Minister for Primary Industries and Water Guy Barnett noted the scorecard reported berries, wool production, field crops, vegetables and salmonids all with strong growth.
“The report shows we continue to make real progress towards our targets to grow the value of Tasmania’s agriculture sector to $10 billion a year by 2050, as well as grow the value of our world class wild catch seafood and aquaculture sector,” he said.
“Notably, Tasmania also continues to cultivate far more food produce than we consume with food exports worth $604 million in 2016-17. It is clear that Tasmania continues to produce what the rest of the world wants.”

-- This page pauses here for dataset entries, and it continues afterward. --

Computed values

Fe5Co4Pt (P4/mmm); r²SCAN; DOS within ~0.2 eV of E_F: 0.416 states/eV per atom; near-E_F spin polarization: -39.99 %; maximum spin magnetic moment on a single atom: 3.171 μB
Li2PdH2 (I4/mmm); rSCAN; calculated band-gap energy: 0.00 eV
TiSSe (P3m1); LDA; V/N: 19.0 A^3/atom
Sc2CoSiP4 (P-6m2); PET-OMat-S (machine-learned potential); V/N: 20.3 A^3/atom
SrAl2ZrO6 (R32), at 16 GPa; HSE06@PBE; calculated lowest direct bandgap: 5.724 eV
ordered Hf0.5Ti0.5NbN2 (P2/m), +2% uniaxial strain along [010]; PET-OMat-S (machine-learned potential); V/N: 10.9 A^3/atom
Al5GaN6 (P4/mmm); PET-OMAD-S (machine-learned potential); lowest optical phonon frequency at Γ (imaginary shown as negative): 154.5 cm⁻¹
lonsdaleite elemental silicon; GGA-PBE; shear modulus (VRH average): 61.23 GPa; Young's modulus (Voigt–Reuss–Hill average): 149.3 GPa; total energy with respect to the R-3 structure: -148.2 meV atom⁻¹ [expt.: Si (Fd-3m): shear modulus = 68.1 GPa (treated as isotropic solid), Young's modulus = 162 GPa]
Cs2NaYCl6 (Fm-3m); GW (G0W0 from PBE); calculated band-gap energy: 7.99 eV
ZnCd2Hg3S3Te3 (Cm), -1% biaxial strain in the (001) plane; r²SCAN; first-shell Te bond distance (max.): 2.825 Å; ε_⊥ (normal to the (001) plane): 0.809 %
BaAg2As2 (I4/mmm); r²SCAN; calculated band-gap energy: 0.00 eV
MgH2MoO5 (P-1), +1% uniaxial strain along [001]; MACE-MPA-0+D3(BJ) (machine-learned potential); V/N: 12.2 A^3/atom [expt.: unstrained MgH2MoO5 (P-1): volume = 11.79 Å³/atom (diffraction)]
Ti5ZrN6 (P-3m1); PET-OMat-S (machine-learned potential); compression modulus: 265 GPa
vacancy-ordered double perovskite cesium chlorostannate; LDA; shear modulus (VRH average): 10.70 GPa; Young's modulus (Voigt–Reuss–Hill average): 27.44 GPa; elastic stiffness coefficient c11: 30.99 GPa; elastic stiffness coefficient c12: 16.08 GPa; elastic stiffness coefficient c44: 13.63 GPa
TiVP2 (Imm2), +2.4% biaxial strain in the (010) plane; SevenNet-0 (machine-learned potential); V/N: 14.7 A^3/atom
high quartz (silicon(IV) oxide); r²SCAN (remark: doubtful: it includes the strain energy of another functional's geometry); total energy with respect to the P3221 structure: 13.82 meV atom⁻¹
ordered Mg0.5Zn0.5O (Pm); HSE06@PBE; calculated band-gap energy: 3.44 eV [expt.: Mg0.5Zn0.5O (alloy, P63mc): band gap = 4.5 eV (film)]
Y2HfGeO7 (Cm), at 7.5 GPa; GGA-PBE; V/N: 12.1 A^3/atom
ordered Ba0.5Sr0.5TiS3 (P4/mmm); r²SCAN; DOS within ~0.2 eV of E_F: 0.185 states/eV per atom
ordered Zr0.25Ti0.75O2 (P2/m), -3% biaxial strain in the (010) plane, other dimensions held; rigid-ion Morse (force field); strain energy: 37.02 meV atom⁻¹; avg. in-plane stress (+ = tension): -19.32 GPa
molybdenum, started as Fmmm; spline MEAM (force field); V/N: 15.9 A^3/atom [expt.: volume = 15.57 Å³/atom (diffraction)]
Co2NiFe (I4/mmm); LDA (VWN); DOS within ~0.2 eV of E_F: 1.056 states/eV per atom; average Fermi velocity: 2.901 10⁵ m/s; near-E_F spin polarization: -54.49 %; maximum spin magnetic moment on a single atom: 2.460 μB
CrPS4 (C2/m), -2.25% biaxial strain in the (001) plane; HSE06; magnetic moment per atom: 0.50 μ_B/atom
gallium monophosphide; GGA-PBEsol; electron band mass: 0.30 mₑ [expt.: electron mass = 0.25 m_e (n-type, cyclotron mass, B along [100], pulsed-field cyclotron resonance)]
SnSi4C5 (P3m1), -3% uniaxial strain along [1-100], other dimensions held; PET-MAD-S 1.6 (machine-learned potential); strain energy: 13.56 meV atom⁻¹; uniaxial stress (+ tensile, − compressive): -12.95 GPa
Ga2Ge2O7 (Fd-3m); MACE-MPA-0 (machine-learned potential); ΔH_f: -1.68 eV per atom
MoVSSe3 (P3m1); r2SCAN+rVV10; DOS within ~0.2 eV of E_F: 0.152 states/eV per atom; near-E_F spin polarization: -49.42 %; maximum spin magnetic moment on a single atom: 1.000 μB
Hf4CoIr3Sb4 (P-43m), -1.5% uniaxial strain along [111]; r²SCAN; unit-cell edge length a: 6.220 Å; crystallographic density D_x: 12.68 g/cm3; avg. NN distance r_NN: 2.647 Å; shortest Ir–neighbor distance in the first coordination shell: 2.680 Å; first-shell Ir bond distance (max.): 2.724 Å; mean transverse strain ε_trans: 0.438 %
GeSi5 (I-4m2); GGA-PBEsol; ΔH_f: 0.01 eV per atom
γ-CuBr (F-43m), +2% biaxial strain in the (111) plane; r²SCAN (remark: without LO-TO splitting); ω_max(Γ): 124 cm⁻¹ [expt.: unstrained CuBr (F-43m): highest zone-centre phonon = 138 cm⁻¹ (single crystal, 80 K, Raman)]
HfTaV2Si4 (Pmmm); TPSS; DOS within ~0.2 eV of E_F: 0.602 states/eV per atom
GeBiSbS4, atomically thin sheet; HSE06; calculated lowest direct bandgap: 1.714 eV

The report measures the value and final market destinations of the state’s agriculture production.
- The total gross value of agriculture was $1.47 billion, of which food agriculture comprised $1.22 billion;
- The gross value of seafood production was $947 million;
- The gross value of agricultural production contracted by 1.0% and seafood production grew by 3.9 per cent;
- Net sales of Tasmanian food to overseas and interstate markets totalled $3.04 billion and,
- Gross food revenue to Tasmania was $6.57 billion and net food revenue was $5.79 billion.
Stronger wool prices and good field crop harvests increased the value of non-food agriculture by 15.8 per cent to $0.25 billion, contributing 17 per cent of total gross value.
Seafood export markets remained firm with Salmonids being the highest value interstate trade category with increased prices lifting value.
The value of vegetables, field crops and non-food agriculture recorded good growth and the gross value of agriculture contracted by only 1 per cent in spite of a 4.3 per cent reduction in the contribution of livestock and a 15.6 per cent fall in dairy farm gate value.
The Eastern Market Indicator of wool prices rose by 16.2 per cent over the course of 2016-17, but not all grades of wool contributed equally. Coarser wools from cross bred sheep declined in price, fine wool (19-22 microns) rose moderately and superfine wools (18.5 microns or less) increased by over 25 per cent.